Oil prices are up today on an indication of the first decline in US crude stocks this year. An API report point to a 0.88mn bbl decline in the previous week, compared to market consensus for a 3.5mn bbl increase in the official data (due this afternoon). Oil prices (Brent) are 1.5% higher at $57.0/bbl.
Russian Railways (RZD) yesterday issued a 7-year $500mn Eurobond amid strong demand from non-resident investors. The total order book was $1.75bn, helping to push the yield guidance from 4.625% initially to 4.25-4.50%. In the end, the coupon was set at 4,375% implying only a 70 bps premium over the sovereign curve and virtually no premium to its own existing issues. Nearly 70% of the issue was bought by foreign investors.

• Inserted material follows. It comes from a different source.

an ML model of a dielectric-dependent hybrid with spin–orbit coupling predicts that the β-Al0.75Ga1.25O3/β-AlGaO3 interface (substrate: β-Ga2O3(010)) (remark: this method failed a lab check) has a hole barrier from the first layer into the second of 0.03 eV. an ML model of a dielectric-dependent hybrid with spin–orbit coupling predicts that the PbTiO3/Sr0.5Pb0.5Sn0.75Ge0.25O3 interface (substrate: BaHf0.75Ti0.25O3(001)) (remark: this method failed a lab check) has a hole barrier from the first layer into the second of 0.65 eV. an ML model of a dielectric-dependent hybrid with spin–orbit coupling predicts that the β-Al1.25In0.5Ga0.25O3/β-Ga2O3 interface (substrate: β-Al0.75Ga1.25O3(−201)) (remark: this method failed a lab check) has a hole barrier from the first layer into the second of 0.16 eV. an ML model of a dielectric-dependent hybrid with spin–orbit coupling gives the β-Al0.5In0.25Ga1.25O3/β-Al1.25In0.25Ga0.5O3 interface (substrate: β-Al0.5Ga1.5O3(−201)) (remark: this method failed a lab check) a hole barrier from the first layer into the second of 0.29 eV. an ML model of a dielectric-dependent hybrid with spin–orbit coupling predicts that the β-Al1.25Ga0.75O3/β-Al0.5In0.5GaO3 interface (substrate: β-In0.25Ga1.75O3(−201)) (remark: this method failed a lab check) has a hole barrier from the first layer into the second of -0.54 eV. an ML model of a dielectric-dependent hybrid with spin–orbit coupling gives La0.5Y0.5InO3/PbZrO3 on Sr0.5Pb0.5Hf0.75Ge0.25O3(001) (remark: this method failed a lab check) a hole barrier from the first layer into the second of -0.69 eV. an ML model of a dielectric-dependent hybrid with spin–orbit coupling predicts that the Ba0.5Sr0.5TiO3/PbTiO3 interface (substrate: SrSn0.75Ti0.25O3(001)) (remark: this method failed a lab check) has a hole barrier from the first layer into the second of -0.82 eV. an ML model of a dielectric-dependent hybrid with spin–orbit coupling gives the SrZrO3/La0.5Bi0.5ScO3 interface (substrate: LaInO3(001)) (remark: this method failed a lab check) a hole barrier from the first layer into the second of -1.12 eV. an ML model of a dielectric-dependent hybrid with spin–orbit coupling predicts that BiLuO3/La0.5Bi0.5In0.5Y0.5O3 on LaSc0.5In0.5O3(001) (remark: this method failed a lab check) has a hole barrier from the first layer into the second of 0.26 eV. an ML model of a dielectric-dependent hybrid with spin–orbit coupling predicts that β-AlIn0.25Ga0.75O3/β-Al0.25In0.25Ga1.5O3 on β-AlGaO3(001) (remark: this method failed a lab check) has a hole barrier from the first layer into the second of -0.15 eV. an ML model of a dielectric-dependent hybrid with spin–orbit coupling predicts that the Sr0.5Ca0.5SnO3/BaTiO3 interface (substrate: CaHfO3(001)) (remark: this method failed a lab check) has a hole barrier from the first layer into the second of -1.08 eV. an ML model of a dielectric-dependent hybrid with spin–orbit coupling predicts that the β-Al1.5Ga0.5O3/β-Ga2O3 interface (substrate: β-Al1.5In0.5O3(001)) (remark: this method failed a lab check) has a hole barrier from the first layer into the second of -0.27 eV. an ML model of a dielectric-dependent hybrid with spin–orbit coupling predicts that β-Al1.25In0.25Ga0.5O3/β-AlIn0.5Ga0.5O3 on β-Ga2O3(010) (remark: this method failed a lab check) has a hole barrier from the first layer into the second of -0.09 eV. an ML model of a dielectric-dependent hybrid with spin–orbit coupling predicts that the Sr0.5Pb0.5Zr0.25Sn0.75O3/BiInO3 interface (substrate: Ca0.5Pb0.5Zr0.75Ti0.25O3(001)) (remark: this method failed a lab check) has a hole barrier from the first layer into the second of -0.29 eV. an ML model of a dielectric-dependent hybrid with spin–orbit coupling gives the LaAl0.5In0.5O3/BaHf0.75Sn0.25O3 interface (substrate: PbTiO3(001)) (remark: this method failed a lab check) a hole barrier from the first layer into the second of 0.39 eV. an ML model of a dielectric-dependent hybrid with spin–orbit coupling gives the PbSnO3/Sr0.5Ca0.5Zr0.25Sn0.75O3 interface (substrate: CaHfO3(001)) (remark: this method failed a lab check) a hole barrier from the first layer into the second of 1.24 eV. an ML model of a dielectric-dependent hybrid with spin–orbit coupling predicts that the β-Al1.25In0.25Ga0.5O3/β-AlIn0.25Ga0.75O3 interface (substrate: β-Al0.75In0.5Ga0.75O3(−201)) (remark: this method failed a lab check) has a hole barrier from the first layer into the second of -0.06 eV. an ML model of a dielectric-dependent hybrid with spin–orbit coupling gives β-Al0.75Ga1.25O3/β-AlIn0.5Ga0.5O3 on β-AlIn0.5Ga0.5O3(010) (remark: this method failed a lab check) a hole barrier from the first layer into the second of 0.11 eV. an ML model of a dielectric-dependent hybrid with spin–orbit coupling predicts that the SrZrO3/KTaO3 interface (substrate: BaSnO3(001)) (remark: this method failed a lab check) has a hole barrier from the first layer into the second of -0.52 eV. an ML model of a dielectric-dependent hybrid with spin–orbit coupling gives BaSnO3/SrTiO3 on KNbO3(001) (remark: this method failed a lab check) a hole barrier from the first layer into the second of -0.88 eV. an ML model of a dielectric-dependent hybrid with spin–orbit coupling gives the β-In0.25Ga1.75O3/β-Al0.25In0.5Ga1.25O3 interface (substrate: β-AlIn0.25Ga0.75O3(001)) (remark: this method failed a lab check) a hole barrier from the first layer into the second of -0.20 eV. an ML model of a dielectric-dependent hybrid with spin–orbit coupling gives LaIn0.5Y0.5O3/KSbO3 on LaScO3(001) (remark: this method failed a lab check) a hole barrier from the first layer into the second of 0.17 eV. an ML model of a dielectric-dependent hybrid with spin–orbit coupling gives the KTa0.5Nb0.5O3/Ba0.5Sr0.5Hf0.25Ti0.75O3 interface (substrate: SrTiO3(001)) (remark: this method failed a lab check) a hole barrier from the first layer into the second of -0.22 eV. an ML model of a dielectric-dependent hybrid with spin–orbit coupling gives the La0.5Bi0.5InO3/KNbO3 interface (substrate: NdGaO3(001)) (remark: this method failed a lab check) a hole barrier from the first layer into the second of 0.93 eV.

Russia and CIS area developments and market colour
Ukraine’s central bank governor Gontareva has warned that the continuing blockade of coal shipments from Eastern regions may lead to balance of payments losses of up to $2bn. She stressed that in the event of disruptions to steel output and the need to import coal the authorities will impose “anti-crisis measures”. The blockade of the railway freight by supporters of nationalist politicians, in place since 25 January, has prompted the government to declare a state of emergency in the energy sector.
Russia’s inflation returned to 0.1% in the week to 20 February, from zero in the previous week. On the year-on-year basis, headline inflation is estimated to have declined to 4.7% YoY, from 4.8% earlier.
Today and tomorrow are market holidays in Russia.